The limited scope leads to limited goal. We want to characterize this behavior, and we want to understand when alternative paths are explored unnecessarily. We want to know whether earlier invalidation knowledge could reduce convergence cost. We think about that without changing the core semantics of BGP withdraws. To be clear, I'm not asking working group to evaluate a protocol design today. I'm asking whether this scoped convergence problem is real, important, and worth further study in IDR, and what operational scenarios should ground it.

Okay, this is design question. The question is: after a valid withdraw, can downstream AS avoid exploring alternative paths that are already doomed to fall? More specifically, can invalid alternatives be recognized earlier? Can convergence reach the final state with fewer exploration rounds? Can this be achieved with operationally realistic mechanisms? At this stage, this is design question rather than proposing a fixed mechanism today. Okay, thank you very much and waiting for feedbacks and comments.

Susan Hares: So like many of you, I have read lots of BGP convergence documents over the years. I simply ask if he's got a good research problem that you think is useful in today's environment for the either the data centers or the edge or something else, that you give him some feedback. If he's really going down something that isn't useful, also give him that feedback. These are—we're hopeful that new minds can think of new solutions if some of us fail, but they need to be guided into the problems that matter. And with that, we are done. You have one minute extra. So, thanks to everybody for making us be on time. Thank you again.

Ketan Talaulikar: Hi, I think AC was in the queue. I was just saying AC is in the queue.

Susan Hares: Go ahead, Ketan, you're always—you always get top priority.

Ketan Talaulikar: No, no. AC was in the queue.

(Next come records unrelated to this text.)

Crystal record: Sr2La2Ag2SeS5 (Cm)

This crystal was derived from SrLaAgSe3 (C2/m) by replacing 83.3% of the Se by S in an ordered pattern.

The geometry is from r2SCAN (our DFT code, 500 eV cutoff) under symmetry constraints. Single-point runs followed with the hybrid HSE06 (VASP). Values from PBEsol (our DFT code) follow a separate relaxation.

Computing times, on virtual CPUs of a shared AMD EPYC server
Method | k-points | One run
r2SCAN (our DFT code) | 6×3×6 | 3 min on 1 CPU
PBEsol (our DFT code) | 6×3×6 | 96 s on 1 CPU
HSE06 (VASP) | 3×2×3 | not given
DD-RSH-CAM+SOC (our DFT code) | 3×2×3 | 7.6 min on 4 CPUs
One run is the wall time to compute the 12-atom cell from scratch, at fixed geometry with those k-points, plus any analysis of its bands, orbitals and charges, which differs between methods. One run of DD-RSH-CAM+SOC (our DFT code) leaves out the run for its permittivity.

The formation energy's elemental references include the S8 molecule.

data_Sr2La2Ag2SeS5
_symmetry_space_group_name_H-M 'Cm'
_symmetry_Int_Tables_number 8
_cell_length_a 18.087
_cell_length_b 4.128
_cell_length_c 8.513
_cell_angle_alpha 90
_cell_angle_beta 104.25
_cell_angle_gamma 90
loop_
_atom_site_label
_atom_site_fract_x
_atom_site_fract_y
_atom_site_fract_z
S1 0.0025 0 0.0058
S2 0.4984 0 0.4946
Se1 0.8325 0 0.6543
S3 0.1715 0 0.3532
S4 0.8228 0 0.1632
S5 0.1715 0 0.828
Sr1 0.6302 0 0.0696
Sr2 0.3755 0 0.9404
Ag1 0.9818 0 0.2921
Ag2 0.0175 0 0.7088
La1 0.6608 0 0.5898
La2 0.335 0 0.4002

At 0 K, r2SCAN finds a vibration that is very soft or unstable, though PBEsol finds no imaginary vibration at the zone centre. Its r2SCAN energy of mixing from SrLaAgSe3 and SrLaAgS3 in the C2/m structure is +10 meV/atom.

Band gap (eV): r2SCAN gives 1.45, HSE06 gives 2.02, PBEsol gives 0.99
Formation energy (eV/atom): r2SCAN gives −1.872, PBEsol gives −1.631
Volume per atom (Å³): r2SCAN gives 25.67, PBEsol gives 24.57
Bulk modulus (GPa): PBEsol gives 53

In r2SCAN the gap is nearly direct; the valence edge is mainly S p and Ag d; the conduction edge is mainly La d.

Computed properties of Ti2NbCo8Cu (Pmm2)

The starting structure is that of TiCo2 (Fd-3m), with 1/4 of the Ti replaced by Cu and 1/4 of the Ti replaced by Nb in one ordered arrangement.

Method
The geometry is from r2SCAN (VASP, 500 eV cutoff) under symmetry constraints. Values from PBEsol (VASP) and the machine-learned potential MACE-MPA-0 follow a separate relaxation.

Computing times, on virtual CPUs of a shared Intel Xeon server
Method | k-points | One run
r2SCAN (VASP) | 7×7×5 | not given
r2SCAN (GPAW) | 7×7×5 | 4.2 min on 8 CPUs
PBEsol (VASP) | 7×7×5 | not given
MS2 (VASP) | 7×7×5 | not given
MACE-MPA-0 | n/a | under 1 s on 1 CPU
One run is the wall time to compute the 12-atom cell from scratch, at fixed geometry with those k-points, plus any analysis of its bands, orbitals and charges, which differs between methods.

The properties listed below are for a state with no moment on Co. The density of states is a broadened average over interpolated bands, and can be 20% or more from the value at the Fermi level itself.

Properties
Formation energy (eV/atom): r2SCAN gives −0.015, PBEsol gives −0.212, MACE-MPA-0 gives −0.172
Volume per atom (Å³): r2SCAN gives 11.73, PBEsol gives 11.57, MACE-MPA-0 gives 12.37
Bulk modulus (GPa): MACE-MPA-0 gives 200
Density of states within 0.4 eV of E_F (states/eV per atom): r2SCAN gives 1.28, PBEsol gives 1.34

It has no band gap in r2SCAN, and the states at the Fermi level are mainly Co d.

Stability
At 0 K, MACE-MPA-0 finds no imaginary vibration in a supercell of 48 atoms.

Structure
The crystal is orthorhombic (Pmm2). Its primitive cell in POSCAR format:
Ti2NbCo8Cu
1.0
0 4.6321 0
4.6273 0 0
0 0 -6.5689
Ti Co Cu Nb
2 8 1 1
Direct
0.5 0 0.2547
0.5 0.5 0.5188
0.7521 0 0.621
0.2479 0 0.621
0 0.25 0.3737
0 0.75 0.3737
0.2511 0.5 0.1258
0.7489 0.5 0.1258
0.5 0.7474 0.8776
0.5 0.2526 0.8776
0 0.5 0.7467
0 0 0.9835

Susan Hares: Thank you. Okay, AC.

AC Lindem: Can you hear me? AC Lindum, Arrcus. Yes, we can hear you. Go ahead. Okay. Yeah, we recognized this problem for link failures. It's pretty hard for node failures and we have a—we did it for BGP SPF. And what we do is we advertise rather than withdrawing the link, the originator of the NLRI for the link advertises it down and it's held for a little while. If you look at RFC 9815 Section 6.5.1. So we did recognize this exact problem that you had the picture of for BGP SPF.

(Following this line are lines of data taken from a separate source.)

H4MgCdO4 (C2/m)

This crystal was modelled from H2CdO2 (P-3m1) by replacing 50% of the Cd by Mg in an ordered pattern.

Structure relaxed by PBE+D3(BJ) in the program VASP. Also run on that structure: the hybrid HSE06 (VASP). Relaxed separately: the machine-learned potential SevenNet-l3i5+D3(BJ).

Computing times, on virtual CPUs of a shared server
Method | k-points | One run
PBE+D3(BJ) (VASP) | 8×8×8 | 2.3 min on 1 CPU
r2SCAN+D3(BJ) (VASP) | 8×8×8 | 5.4 min on 2 CPUs
HSE06 (VASP) | 4×4×4 | 4 min on 8 CPUs
SevenNet-l3i5+D3(BJ) | n/a | 1.5 s on 1 CPU
One run is the wall time to compute the 10-atom cell from scratch, at fixed geometry with those k-points, plus any analysis of its bands, orbitals and charges, which differs between methods.

The crystal is monoclinic (C2/m). Its primitive cell in extended XYZ format, in Å:
10
Lattice="3.3239 0 0 -1.6619 2.917 4.576 1.6619 -2.9566 4.6021" pbc="T T T"
H 1.662 1.035 2.523
H 1.662 0.872 7.141
H 1.662 -1.075 6.655
H 1.662 -0.912 2.037
O 1.662 1.136 3.493
O 3.324 -2.115 3.535
O 1.662 -1.175 5.685
O 0 2.075 5.643
Mg 0 0 0
Cd 0 -0.02 4.589

Property | Method and value
Band gap (eV) | PBE+D3(BJ) gives 2.45, HSE06 gives 4.15
Formation energy (eV/atom) | PBE+D3(BJ) gives −1.428, SevenNet-l3i5+D3(BJ) gives −1.413
Volume per atom (Å³) | PBE+D3(BJ) gives 8.96, SevenNet-l3i5+D3(BJ) gives 9.03
Mean static permittivity | PBE+D3(BJ) gives 8.8
Bulk modulus (GPa) | PBE+D3(BJ) gives 53, SevenNet-l3i5+D3(BJ) gives 59
Harmonic-mean electron mass (m_e) | PBE+D3(BJ) gives 0.367

In PBE+D3(BJ) the gap is indirect; the valence edge is mainly O p; the conduction edge is mainly O s and Cd s.

At 0 K, PBE+D3(BJ) finds no imaginary vibration at the zone centre. Its PBE+D3(BJ) energy of mixing from H2CdO2 and H2MgO2 in the P-3m1 structure is +13 meV/atom.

Computed properties of Y2SH4 (R-3m)

This crystal was modelled from Ac2SH4 (R-3m; itself a constructed crystal) by replacing Ac by Y.

How was it computed?
r2SCAN: meta-GGA DFT (our DFT code), gave the structure
HSE06: hybrid DFT (VASP), at the r2SCAN geometry
PBEsol: plane-wave DFT (our DFT code), relaxed for itself

Computing times, on virtual CPUs of a shared AMD EPYC server
Method | k-points | One run
r2SCAN (our DFT code) | 7×7×7 | 17 s on 1 CPU
PBEsol (our DFT code) | 7×7×7 | 16 s on 1 CPU
r2SCAN+SOC (our DFT code) | 7×7×7 | 31 s on 1 CPU
TM (VASP) | 7×7×7 | not given
DSH (VASP) | 4×4×4 | not given
HSE06 (VASP) | 4×4×4 | not given
One run is the wall time to compute the 7-atom cell from scratch, at fixed geometry with those k-points, plus any analysis of its bands, orbitals and charges, which differs between methods. One run of DSH (VASP) leaves out the run for its permittivity. Semilocal runs correct the energies, forces and stresses of HSE06 (VASP) for a coarse k-mesh, and a single run's time leaves them out.

The formation energy's elemental references include the S8 molecule. The HSE06 k-mesh is coarse, which can put its gap about 0.05 eV off.

What does the calculation predict?
Band gap (eV): r2SCAN gives 1.50, HSE06 gives 1.89, PBEsol gives 0.80
Formation energy (eV/atom): r2SCAN gives −1.203, PBEsol gives −1.122
Volume per atom (Å³): r2SCAN gives 11.90, PBEsol gives 11.46
Mean static permittivity: r2SCAN gives 16.2
Bulk modulus (GPa): PBEsol gives 94
Harmonic-mean electron mass (m_e): r2SCAN gives 0.520, HSE06 gives 0.489, PBEsol gives 0.473

In r2SCAN the gap is indirect; the valence edge is mainly H s; the conduction edge is mainly Y d.

What is known of its stability?
At 0 K, r2SCAN finds no imaginary vibration at the zone centre, though the machine-learned potential PET-OMat-S+D3(BJ) finds it unstable, with imaginary vibration in a supercell of 28 atoms (down to 57i cm⁻¹).

Where are the atoms?
data_Y2SH4
_symmetry_space_group_name_H-M 'R-3m'
_symmetry_Int_Tables_number 166
_cell_length_a 3.718
_cell_length_b 3.718
_cell_length_c 20.881
_cell_angle_alpha 90
_cell_angle_beta 90
_cell_angle_gamma 120
loop_
_atom_site_label
_atom_site_fract_x
_atom_site_fract_y
_atom_site_fract_z
H1 0 0 0.1374
H2 0 0 0.4323
S1 0 0 0
Y1 0 0 0.2438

Susan Hares: That was useful information. It's on the chat. He's asking you to look at RFC 9815 Section 5.1.0. The chat will be available. Asian, did you have something?

Asian: Yeah, I have discussed this idea with the author offline and I think the reason that the AC has such experience maybe their draft didn't write very clearly. It is not about the advertise the link information within BGP, they want to—they want to solve some problem some within the some complex scenario for inter-AS links, not the link within AS. I think they maybe they should update their draft and later for the seek for more—more discussion in the list.

Susan Hares: Thank you, take his advice. And again, thank you for your patience in going through this and we'll close the working group session at that time. Thank you very much.